50 mL of 0.1 M solution of metallic salt (A) oxidised 25 mL of 0.1 M sodium sulphite. If oxidation number of the metal in the salt (A) is 3, then new oxidation number of the metal is __________

To solve the problem step by step, let's analyze the information given and apply stoichiometry principles. ### Step 1: Understand the Reaction We know that the metallic salt (A) is oxidizing sodium sulphite (Na2SO3). The oxidation reaction can be represented as: \[ \text{SO}_3^{2-} + \text{H}_2\text{O} \rightarrow \text{SO}_4^{2-} + 2\text{H}^+ + 2e^- \] This indicates that sodium sulphite is losing electrons (being oxidized) and is involved in a redox reaction. ### Step 2: Calculate the Number of Equivalents of Sodium Sulphite Given: - Volume of sodium sulphite solution = 25 mL = 0.025 L - Molarity of sodium sulphite = 0.1 M The number of moles of sodium sulphite is: \[ \text{Moles of Na}_2\text{SO}_3 = \text{Volume (L)} \times \text{Molarity (mol/L)} = 0.025 \, \text{L} \times 0.1 \, \text{mol/L} = 0.0025 \, \text{mol} \] Since the n-factor for sodium sulphite (as it gives 2 electrons) is 2, the number of equivalents of sodium sulphite is: \[ \text{Equivalents of Na}_2\text{SO}_3 = \text{Moles} \times \text{n-factor} = 0.0025 \, \text{mol} \times 2 = 0.005 \, \text{equivalents} \] ### Step 3: Set Up the Equation for the Metallic Salt Let the n-factor of the metallic salt (A) be \( N \).
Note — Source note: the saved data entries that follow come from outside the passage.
Relaxed structures: Ti5Mo5Ge3Si3

One point defect at a time was put into Ti5Mo5Ge3Si3: Si vacancy (next to 1 Ge, 5 Mo and 3 Ti); Mo-on-Ti antisite (next to 3 Ge, 1 Mo and 2 Si); Ti-on-Mo antisite (4-fold site). The perfect cell has 32 atoms. Its lattice was held, and the atoms relaxed.

Ti5Mo5Ge3Si3 (Cm), relaxed in r2SCAN:
{"group": "Cm", "cell": {"a": 9.103, "b": 9.089, "c": 7.369, "beta": 127.72}, "sites": [["Ge", "2a", 0.3693, 0.5, 0.0093], ["Ge", "4b", 0.0017, 0.2491, 0.4989], ["Mo", "2a", 0.479, 0, 0.2893], ["Mo", "4b", 0.2489, 0.2474, 0.0005], ["Mo", "4b", 0.3524, 0.3349, 0.6999], ["Si", "2a", 0.1302, 0, 0.9993], ["Si", "4b", 0.4986, 0.1323, 0.9948], ["Ti", "2a", 0.0132, 0.5, 0.6925], ["Ti", "2a", 0.1872, 0, 0.7011], ["Ti", "2a", 0.3077, 0.5, 0.3087], ["Ti", "4b", 0.155, 0.1672, 0.3059]]}

Ti5Mo5Ge3Si3 (Cm), relaxed in PBEsol:
{"group": "Cm", "cell": {"a": 9.054, "b": 9.049, "c": 7.321, "beta": 127.77}, "sites": [["Ge", "2a", 0.3689, 0.5, 0.01], ["Ge", "4b", 0.0013, 0.2491, 0.4985], ["Mo", "2a", 0.4806, 0, 0.2911], ["Mo", "4b", 0.249, 0.2473, 0], ["Mo", "4b", 0.3516, 0.3358, 0.6992], ["Si", "2a", 0.1312, 0, 0.9998], ["Si", "4b", 0.4988, 0.1327, 0.995], ["Ti", "2a", 0.0133, 0.5, 0.6924], ["Ti", "2a", 0.1869, 0, 0.7], ["Ti", "2a", 0.3081, 0.5, 0.3096], ["Ti", "4b", 0.1549, 0.1669, 0.3059]]}

A neutral Si vacancy (next to 1 Ge, 5 Mo and 3 Ti) in Ti5Mo5Ge3Si3 (Cm), 32-atom cell, relaxed in r2SCAN:
31
Lattice="0.0213 -4.5446 -5.8293 0.0213 4.5446 -5.8293 9.1033 0 -0.0336" pbc="T T T"
Ti 2.98 0 -10.007
Ti 6.135 0 -9.919
Ge 2.33 -2.273 -8.751
Ge 2.33 2.273 -8.751
Ti 1.391 0 -7.675
Ti 0.076 -3.056 -7.603
Ti 4.598 -1.525 -7.64
Ti 4.598 1.525 -7.64
Ti 0.076 3.056 -7.603
Mo 7.598 0 -7.515
Ge 3.3 0 -5.903
Si 4.572 -3.349 -5.809
Mo 2.261 -2.351 -5.839
Mo 6.838 -2.259 -5.845
Si 0.039 -1.211 -5.813
Si 5.742 0 -5.838
Si 0.039 1.211 -5.813
Mo 6.838 2.259 -5.845
Mo 2.261 2.351 -5.839
Si 4.572 3.349 -5.809
Mo 0.063 -3.047 -4.106
Mo 4.592 -1.503 -4.109
Ti 7.634 0 -4.115
Mo 4.592 1.503 -4.109
Mo 0.063 3.047 -4.106
Ti 1.514 0 -4.026
Ge 6.885 -2.263 -2.928
Ge 6.885 2.263 -2.928
Ti 5.996 0 -1.758
Mo 2.952 0 -1.605
Ge 8.036 0 -0.069

A neutral Si vacancy (next to 1 Ge, 5 Mo and 3 Ti) in Ti5Mo5Ge3Si3 (Cm), 32-atom cell, relaxed in PBEsol:
31
Lattice="0.0213 -4.5243 -5.7871 0.0213 4.5243 -5.7871 9.0538 0 -0.0334" pbc="T T T"
Ti 2.956 0 -9.934
Ti 6.106 0 -9.847
Ge 2.319 -2.263 -8.683
Ge 2.319 2.263 -8.683
Ti 0.08 -3.044 -7.551
Ti 4.575 -1.516 -7.582
Ti 1.38 0 -7.628
Ti 4.575 1.516 -7.582
Ti 0.08 3.044 -7.551
Mo 7.564 0 -7.476
Ge 3.272 0 -5.865
Si 4.548 -3.33 -5.766
Mo 2.248 -2.344 -5.796
Mo 6.803 -2.25 -5.8
Si 0.037 -1.21 -5.772
Si 5.718 0 -5.798
Si 0.037 1.21 -5.772
Mo 2.248 2.344 -5.796
Mo 6.803 2.25 -5.8
Si 4.548 3.33 -5.766
Mo 0.063 -3.04 -4.069
Mo 4.561 -1.487 -4.073
Ti 7.594 0 -4.08
Mo 4.561 1.487 -4.073
Mo 0.063 3.04 -4.069
Ti 1.507 0 -3.996
Ge 6.846 -2.253 -2.907
Ge 6.846 2.253 -2.907
Ti 5.963 0 -1.75
Mo 2.94 0 -1.604
Ge 7.99 0 -0.071

A neutral Mo-on-Ti antisite (next to 3 Ge, 1 Mo and 2 Si) in Ti5Mo5Ge3Si3 (Cm), 32-atom cell, relaxed in r2SCAN:
32
Lattice="0.0213 -4.5446 -5.8293 0.0213 4.5446 -5.8293 9.1033 0 -0.0336" pbc="T T T"
Ti 3.091 -0.006 -9.934
Ti 6.097 -0.003 -9.881
Ge 2.327 -2.269 -8.75
Ge 2.341 2.263 -8.746
Ti 0.048 -3.051 -7.619
Ti 4.598 -1.523 -7.628
Ti 1.421 -0.003 -7.639
Ti 4.601 1.525 -7.625
Mo 0.054 3.024 -7.576
Mo 7.627 0.008 -7.548
Mo 2.278 -2.296 -5.851
Mo 6.837 -2.25 -5.858
Ge 3.338 -0.001 -5.897
Si 5.766 0.004 -5.857
Mo 2.287 2.294 -5.867
Mo 6.839 2.254 -5.867
Si 4.58 -3.338 -5.81
Si 0.027 -1.207 -5.813
Si 0.032 1.198 -5.793
Si 4.584 3.341 -5.812
Si 1.216 4.543 -5.834
Mo 0.045 -3.019 -4.068
Mo 4.595 -1.488 -4.099
Ti 7.63 0.001 -4.122
Mo 4.587 1.49 -4.092
Mo 0.038 3.045 -4.079
Ti 1.523 -0.01 -4.039
Ge 6.857 -2.261 -2.935
Ge 6.861 2.262 -2.933
Ti 5.957 0.006 -1.818
Mo 3.061 0.003 -1.7
Ge 7.861 0.009 -0.059

A neutral Mo-on-Ti antisite (next to 3 Ge, 1 Mo and 2 Si) in Ti5Mo5Ge3Si3 (Cm), 32-atom cell, relaxed in PBEsol:
32
Lattice="0.0213 -4.5243 -5.7871 0.0213 4.5243 -5.7871 9.0538 0 -0.0334" pbc="T T T"
Ti 3.078 -0.006 -9.855
Ti 6.064 -0.004 -9.808
Ge 2.312 -2.258 -8.684
Ge 2.326 2.253 -8.683
Ti 0.046 -3.041 -7.564
Ti 4.572 -1.513 -7.572
Ti 1.413 -0.001 -7.588
Ti 4.575 1.515 -7.57
Mo 7.592 0.008 -7.503
Mo 0.05 3.011 -7.525
Ge 3.314 -0.001 -5.858
Si 4.558 -3.32 -5.769
Mo 2.269 -2.287 -5.806
Mo 6.803 -2.238 -5.814
Si 0.03 -1.206 -5.774
Si 5.741 0.005 -5.815
Mo 6.805 2.244 -5.823
Mo 2.277 2.285 -5.821
Si 4.561 3.321 -5.77
Si 1.216 4.523 -5.792
Si 0.034 1.197 -5.749
Mo 4.564 -1.474 -4.067
Ti 7.593 0 -4.085
Mo 4.557 1.476 -4.057
Mo 0.038 -3.012 -4.036
Ti 1.516 -0.01 -4.01
Mo 0.033 3.04 -4.044
Ge 6.815 -2.251 -2.914
Ge 6.821 2.252 -2.91
Ti 5.926 0.006 -1.808
Mo 3.049 0.003 -1.698
Ge 7.813 0.009 -0.062

A neutral Ti-on-Mo antisite (4-fold site) in Ti5Mo5Ge3Si3 (Cm), 32-atom cell, relaxed in r2SCAN:
32
Lattice="0.0213 -4.5446 -5.8293 0.0213 4.5446 -5.8293 9.1033 0 -0.0336" pbc="T T T"
Si 1.232 -0.005 -11.653
Ti 3.109 -0.021 -9.922
Ti 6.114 -0.002 -9.891
Ge 2.324 -2.265 -8.736
Ge 2.33 2.269 -8.744
Ti 0.035 -3.021 -7.61
Ti 4.608 -1.515 -7.632
Ti 1.419 0.003 -7.63
Ti 4.598 1.524 -7.623
Ti 0.046 3.022 -7.613
Mo 7.611 -0.001 -7.542
Mo 6.843 -2.246 -5.867
Ge 3.332 -0.013 -5.898
Mo 6.835 2.246 -5.854
Si 4.595 -3.348 -5.82
Ti 2.293 -2.304 -5.807
Si 0.04 -1.195 -5.812
Si 5.754 0.001 -5.846
Si 0.026 1.201 -5.804
Mo 2.287 2.291 -5.828
Si 4.588 3.347 -5.816
Mo 0.053 -3.041 -4.113
Mo 4.578 -1.506 -4.118
Ti 7.631 -0.002 -4.115
Mo 4.591 1.493 -4.104
Mo 0.03 3.05 -4.084
Ti 1.528 0.019 -4.044
Ge 6.857 -2.265 -2.941
Ge 6.858 2.262 -2.935
Ti 5.965 0.001 -1.819
Mo 3.042 0.024 -1.668
Ge 7.874 -0.004 -0.088

A neutral Ti-on-Mo antisite (4-fold site) in Ti5Mo5Ge3Si3 (Cm), 32-atom cell, relaxed in PBEsol:
32
Lattice="0.0213 -4.5243 -5.7871 0.0213 4.5243 -5.7871 9.0538 0 -0.0334" pbc="T T T"
Si 1.232 -0.003 -11.571
Ti 3.093 -0.017 -9.846
Ti 6.08 -0.002 -9.818
Ge 2.31 -2.254 -8.674
Ge 2.315 2.259 -8.676
Ti 0.036 -3.01 -7.556
Ti 4.58 -1.505 -7.577
Ti 1.41 0.002 -7.58
Ti 4.572 1.513 -7.568
Ti 0.044 3.011 -7.557
Mo 7.577 -0.001 -7.498
Ge 3.307 -0.014 -5.859
Si 4.569 -3.327 -5.779
Ti 2.282 -2.293 -5.765
Mo 6.808 -2.235 -5.82
Si 0.042 -1.196 -5.77
Si 5.73 0.001 -5.805
Si 0.028 1.199 -5.762
Mo 6.801 2.236 -5.809
Mo 2.277 2.282 -5.784
Si 4.564 3.328 -5.776
Mo 0.047 -3.034 -4.076
Mo 4.55 -1.492 -4.081
Ti 7.592 -0.003 -4.079
Mo 4.56 1.479 -4.07
Ti 1.521 0.015 -4.014
Mo 0.026 3.043 -4.05
Ge 6.818 -2.256 -2.917
Ge 6.818 2.252 -2.913
Ti 5.931 0.002 -1.812
Mo 3.032 0.023 -1.67
Ge 7.825 -0.003 -0.091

The volume of the metallic salt solution is 50 mL = 0.050 L, and its molarity is 0.1 M. The number of moles of the metallic salt is: \[ \text{Moles of salt A} = 0.050 \, \text{L} \times 0.1 \, \text{mol/L} = 0.005 \, \text{mol} \] The number of equivalents of salt A is: \[ \text{Equivalents of salt A} = \text{Moles} \times N = 0.005 \, \text{mol} \times N \] ### Step 4: Equate the Number of Equivalents Since the number of equivalents of salt A must equal the number of equivalents of sodium sulphite: \[ 0.005 \, N = 0.005 \] From this, we can solve for \( N \): \[ N = 1 \] ### Step 5: Determine the New Oxidation Number The initial oxidation state of the metal in salt A is given as +3. The new oxidation number after the reaction can be calculated as: \[ \text{New oxidation number} = \text{Initial oxidation number} - N = 3 - 1 = 2 \] Thus, the new oxidation number of the metal in salt A is **2**. ### Final Answer: The new oxidation number of the metal is **2**. ---